Synopsis:
What The Dub?! is a multiplayer party game where each player overdubs missing dialogue from hilariously awful B-movies, outdated PSAs, and bizarre industrial films, with their own witty (or just plain stupid) dubs!


Reviewed on: PC & PS4
Also available for:
Xbox One, Nintendo Switch, macOS

Developer: Wide Right Interactive
Publisher: Wide Right Interactive


What The Dub?! is a party game made to be played with friends in the same room, online with friends, in a Discord chat, or for viewers watching on while streaming on Youtube or Twitch. For anyone who loves the Jackbox Party Games, this will scratch the same kind of itch. 

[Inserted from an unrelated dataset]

Calculated properties

We ran r²SCAN on Ni3Rh3Pt2 (No. 47) and found that its net moment is 0.74 μB per atom. We ran r²SCAN+U on CoTiO3 (No. 148) and found that its net moment is 0.00 μB per atom. We ran r²SCAN on La9InSn2 (No. 123) and found that its net moment is 0.18 μB per atom. When Fe13Ir3 (No. 38) is calculated with r²SCAN, the net moment is 2.39 μB per atom. We ran r²SCAN+rVV10 on Tl2SrInI6 (No. 146) and found that its net moment is 0.00 μB per atom. We ran r²SCAN+U on K2TlMoF6 (P21/c) and found that its net moment is 0.30 μB per atom. When Rh2Cu (C2/m) is calculated with r²SCAN, the net moment is 0.30 μB per atom. We ran r²SCAN+rVV10 on C14H26CoO6 (No. 2) and found that its net moment is 0.06 μB per atom.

Up to six players can play What The Dub?! while an audience of up to twelve can vote to help determine the winner. The latter feature is beneficial for getting a Twitch audience invested and engaged in the content. The six players playing the game will watch a short clip taken from very old B-movies, commercials or tv shows. I presume all of these are royalty-free or close to, making them great picks for this game for a smaller developer. Part of the dialogue in the clip you watch is bleeped out, and then it’s up to the players to write dialogue, which can include inserting special effect noises, including things as low brow as fart noises. Afterwards, everyone watches the customer clips in succession as an automated AI voice reads the dialogue everyone wrote and inserts it into the scene. The players and audience vote on which one they thought was the best, and at the end of several rounds, a winner is crowned. 

Much like playing Jackbox games with similar systems, the success of What The Dub?! can relier on your player group and having a sense of humour. That said, if you want to avoid potentially offensive humour while streaming the game or playing with kids, there is, thankfully, an option to censor anything that may be above PG, which the game does an excellent job at picking up. 

With over 400 clips in the game, most players wouldn’t see all the clips on offer, even with hours of playtime. But what’s missing here is a variety of modes. The most obvious would be a mode about building a continuous narrative between rounds. The game would also see a bigger boom in success if there were more commercial movies and shows here, but that would require more money for licensing. I’d love for a sequel or update to add different voices for the AI to use depending on if it knows the clips speaking character is male, female, young or old — because some robotic voice eventually does lose its charm. 

What The Dub?! is on everything at this stage and super simple to set up and play with friends and family or online with your audience. It doesn’t have the variety of a Jackbox, but it doesn’t have the same price tag either, and I’d love to see this concept expanded.